2506.04953

Total: 1

#1 APVR: Hour-Level Long Video Understanding with Adaptive Pivot Visual Information Retrieval [PDF2] [Copy] [Kimi] [REL]

Authors: Hong Gao, Yiming Bao, Xuezhan Tu, Bin Zhong, Minling Zhang

Current video-based multimodal large language models struggle with hour-level video understanding due to computational constraints and inefficient information extraction from extensive temporal sequences. We propose APVR (Adaptive Pivot Visual information Retrieval), a training-free framework that addresses the memory wall limitation through hierarchical visual information retrieval. APVR operates via two complementary components: Pivot Frame Retrieval employs semantic expansion and multi-modal confidence scoring to identify semantically relevant video frames, while Pivot Token Retrieval performs query-aware attention-driven token selection within the pivot frames. This dual granularity approach enables processing of hour-long videos while maintaining semantic fidelity.

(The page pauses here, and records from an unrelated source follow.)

Calculated properties

At the ωB97M-V/SMD//B3LYP-D4 with no outer waters and a literature proton hydration energy level, the aqueous equilibrium [Fe(NH3)2(H2O)4]³⁺ ⇌ [Fe(NH3)2(OH)(H2O)3]²⁺ + H⁺ (remark: this method missed its lab check; the method's mean absolute error on like measurements is 4.1 log units) shows an acidity constant pK_a at 25 °C of -6.8 and a standard Gibbs energy of reaction (Δ_rG°) at 25 °C of -38.7 kJ/mol.
According to PBE0-D3(BJ)/SMD//B3LYP-D4 with no outer waters and a literature proton hydration energy, the aqueous-phase reaction CH₄O₃S = CH₃O₃S⁻ + H⁺ (ligand, in any protonation state: methanesulfonate) (remark: the same calculation in ωB97M-V/SMD missed its lab check; the method's mean absolute error on like measurements is 3.8 log units) has an acidity constant pK_a at 25 °C of -3.8.
According to ωB97M-V/SMD//B3LYP-D4 with 12 explicit outer waters, the aqueous-phase deprotonation step [NbOF(OH)₂(H₂O)₂] → [NbOF(OH)₃(H₂O)]⁻ + H⁺ (remark: this method missed its lab check; the method's mean absolute error on like measurements is 1.6 log units) has an acidity constant pK_a at 25 °C of 7.4 and a standard Gibbs energy of reaction (Δ_rG°) at 25 °C of 42.4 kJ/mol.
At the ωB97M-V/C-PCM//B3LYP-D4 with no outer waters and a literature proton hydration energy level, the aqueous equilibrium [Zn(C2H7NO)(H2O)4]²⁺ ⇌ [Zn(C2H7NO)(OH)(H2O)]⁺ + 2 H2O + H⁺ (ligand, in any protonation state: ethanolamine) (remark: the same calculation in ωB97M-V/SMD missed its lab check) shows an acidity constant pK_a at 25 °C of 7.9.
According to PBE0-D3(BJ)/SMD//B3LYP-D4 with 12 explicit outer waters, the aqueous equilibrium [Pb(H2PO4)(H2O)4]⁺ ⇌ [Pb(HPO4)(H2O)3] + H2O + H⁺ (ligand, in any protonation state: phosphate) (remark: the same calculation in ωB97M-V/SMD missed its lab check; the method's mean absolute error on like measurements is 2.2 log units) has an acidity constant pK_a at 25 °C of 1.1.
According to ωB97M-V/C-PCM//B3LYP-D4 with no outer waters and a literature proton hydration energy, the aqueous equilibrium C6H6O7²⁻ ⇌ C6H5O7³⁻ + H⁺ (ligand, in any protonation state: citrate) (remark: the same calculation in ωB97M-V/SMD missed its lab check) has an acidity constant pK_a at 25 °C of 17.4.
According to r2SCAN-D4/SMD//B3LYP-D4 with 12 explicit outer waters, the acid dissociation [MnF(H₂O)₅]²⁺ ⇌ [MnF(OH)(H₂O)₄]⁺ + H⁺ in water (remark: the same calculation in ωB97M-V/SMD missed its lab check; the method's mean absolute error on like measurements is 2.6 log units) has an acidity constant pK_a at 25 °C of -2.8.
According to ωB97M-V/C-PCM//B3LYP-D4 with no outer waters and a literature proton hydration energy, the aqueous-phase deprotonation step [Ni(C₃H₂O₄)(H₂O)₄] → [Ni(C₃H₂O₄)(OH)(H₂O)₃]⁻ + H⁺ (ligand, in any protonation state: malonate) (remark: the same calculation in ωB97M-V/SMD missed its lab check) has an acidity constant pK_a at 25 °C of 12.9.
According to ωB97M-V/C-PCM//B3LYP-D4 with no outer waters and a literature proton hydration energy, the acid dissociation [ZnF(H₂O)₅]⁺(aq) ⇌ [ZnF(OH)(H₂O)₃](aq) + H₂O + H⁺(aq) (remark: the same calculation in ωB97M-V/SMD missed its lab check) has an acidity constant pK_a at 25 °C of 7.9.
According to ωB97M-V/SMD//B3LYP-D4 with 12 explicit outer waters, [RuF₄(H₂O)₂]⁻ = [RuF₄(OH)(H₂O)]²⁻ + H⁺ (aqueous) (remark: this method missed its lab check; the method's mean absolute error on like measurements is 1.6 log units) has an acidity constant pK_a at 25 °C of 7.5 and a standard Gibbs energy of reaction (Δ_rG°) at 25 °C of 43.0 kJ/mol.
According to PBE0-D3(BJ)/SMD//B3LYP-D4 with no outer waters and a literature proton hydration energy, [WO₂(C₆H₄O₂)(OH)(H₂O)]⁻ = [WO₃(C₆H₄O₂)(H₂O)]²⁻ + H⁺ (aqueous) (ligand, in any protonation state: catecholate) (remark: the same calculation in ωB97M-V/SMD missed its lab check; the method's mean absolute error on like measurements is 4.1 log units) has an acidity constant pK_a at 25 °C of 12.4.
At the ωB97M-V/SMD//B3LYP-D4 with 12 explicit outer waters plus a DLPNO-CCSD(T) correction found without them level, the aqueous equilibrium [Pd(C3H4N2)(H2O)3]²⁺ ⇌ [Pd(C3H4N2)(OH)(H2O)2]⁺ + H⁺ (ligand, in any protonation state: imidazole) (remark: the same calculation in ωB97M-V/SMD missed its lab check; the method's mean absolute error on like measurements is 1.9 log units; a structure keeps a stray imaginary mode) shows an acidity constant pK_a at 25 °C of 3.3.
According to PBE0-D3(BJ)/SMD//B3LYP-D4 with 12 explicit outer waters, the aqueous equilibrium [Sn(NH3)(H2O)5]²⁺ ⇌ [Sn(NH3)(OH)(H2O)2]⁺ + 2 H2O + H⁺ (remark: the same calculation in ωB97M-V/SMD missed its lab check; the method's mean absolute error on like measurements is 2.2 log units) has an acidity constant pK_a at 25 °C of -1.4.
At the ωB97M-V/C-PCM//B3LYP-D4 with no outer waters and a literature proton hydration energy level, the aqueous equilibrium [Cu(C2H6O7P2)(H2O)3] + H2O ⇌ [Cu(C2H5O7P2)(H2O)4]⁻ + H⁺ (ligand, in any protonation state: 1-hydroxyethane-1,1-diphosphonate) (remark: the same calculation in ωB97M-V/SMD missed its lab check) shows an acidity constant pK_a at 25 °C of 9.3.
At the ωB97M-V/C-PCM//B3LYP-D4 with no outer waters and a literature proton hydration energy level, the aqueous equilibrium [Ti(OH)3(H2O)3]⁺ ⇌ [Ti(OH)4(H2O)2] + H⁺ (remark: the same calculation in ωB97M-V/SMD missed its lab check) shows an acidity constant pK_a at 25 °C of 0.6.
At the PBE0-D3(BJ)/SMD//B3LYP-D4 with 12 explicit outer waters level, the aqueous equilibrium [Cu(H2PO4)(H2O)4]⁺ ⇌ [Cu(HPO4)(H2O)4] + H⁺ (ligand, in any protonation state: phosphate) (remark: the same calculation in ωB97M-V/SMD missed its lab check; the method's mean absolute error on like measurements is 2.2 log units) shows an acidity constant pK_a at 25 °C of -2.6.
According to r2SCAN-D4/SMD//B3LYP-D4 with no outer waters and a literature proton hydration energy, the acid dissociation [Ru(C₆H₅N₃)(H₂O)₅]²⁺ ⇌ [Ru(C₆H₄N₃)(H₂O)₅]⁺ + H⁺ in water (ligand, in any protonation state: benzotriazole) (remark: the same calculation in ωB97M-V/SMD missed its lab check; the method's mean absolute error on like measurements is 4.0 log units) has an acidity constant pK_a at 25 °C of 3.1.
According to r2SCAN-D4/SMD//B3LYP-D4 with 12 explicit outer waters, the acid dissociation [In(C₅H₇O₂)(H₂O)₄]²⁺ ⇌ [In(C₅H₇O₂)(OH)(H₂O)₃]⁺ + H⁺ in water (ligand, in any protonation state: acetylacetonate) (remark: the same calculation in ωB97M-V/SMD missed its lab check; the method's mean absolute error on like measurements is 2.6 log units) has an acidity constant pK_a at 25 °C of 3.0.
According to PBE0-D3(BJ)/SMD//B3LYP-D4 with no outer waters and a literature proton hydration energy, the aqueous equilibrium [Cu(C2H7NO)(H2O)4]²⁺ ⇌ [Cu(C2H7NO)(OH)(H2O)2]⁺ + H2O + H⁺ (ligand, in any protonation state: ethanolamine) (remark: the same calculation in ωB97M-V/SMD missed its lab check; the method's mean absolute error on like measurements is 4.1 log units) has an acidity constant pK_a at 25 °C of 7.3.
At the ωB97M-V/SMD//B3LYP-D4 with no outer waters and a literature proton hydration energy level, the aqueous equilibrium [MnF3(H2O)3]⁻ ⇌ [MnF3(OH)]²⁻ + 2 H2O + H⁺ (remark: this method missed its lab check; the method's mean absolute error on like measurements is 4.1 log units) shows an acidity constant pK_a at 25 °C of 9.9 and a standard Gibbs energy of reaction (Δ_rG°) at 25 °C of 56.6 kJ/mol.
According to ωB97M-V/C-PCM//B3LYP-D4 with no outer waters and a literature proton hydration energy, the aqueous equilibrium [Ge(OH)4] + H2O ⇌ [Ge(OH)5]⁻ + H⁺ (remark: the same calculation in ωB97M-V/SMD missed its lab check) has an acidity constant pK_a at 25 °C of 11.2.
According to PBE0-D3(BJ)/SMD//B3LYP-D4 with 12 explicit outer waters, the aqueous-phase deprotonation step [FeF₂(H₂O)₄] → [FeF₂(OH)(H₂O)₃]⁻ + H⁺ (remark: the same calculation in ωB97M-V/SMD missed its lab check; the method's mean absolute error on like measurements is 2.2 log units) has an acidity constant pK_a at 25 °C of 10.9.
According to LC-ωPBE-D3(BJ)/SMD//B3LYP-D4 with no outer waters and a literature proton hydration energy, [Cu(C₂O₄)(H₂O)]⁻ = [Cu(C₂O₄)(OH)]²⁻ + H⁺ (aqueous) (ligand, in any protonation state: oxalate) (remark: the same calculation in ωB97M-V/SMD missed its lab check; the method's mean absolute error on like measurements is 4.1 log units) has an acidity constant pK_a at 25 °C of 12.9.
According to PBE0-D3(BJ)/SMD//B3LYP-D4 with no outer waters and a literature proton hydration energy, the aqueous-phase reaction H₂SO₄ = HSO₄⁻ + H⁺ (ligand, in any protonation state: sulfate) (remark: the same calculation in ωB97M-V/SMD missed its lab check; the method's mean absolute error on like measurements is 3.8 log units) has an acidity constant pK_a at 25 °C of -8.3.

Experimental validation on LongVideoBench and VideoMME demonstrates significant performance improvements, establishing state-of-the-art results for not only training-free but also training-based approaches while providing plug-and-play integration capability with existing MLLM architectures.

Subject: Computer Vision and Pattern Recognition

Publish: 2025-06-05 12:27:10 UTC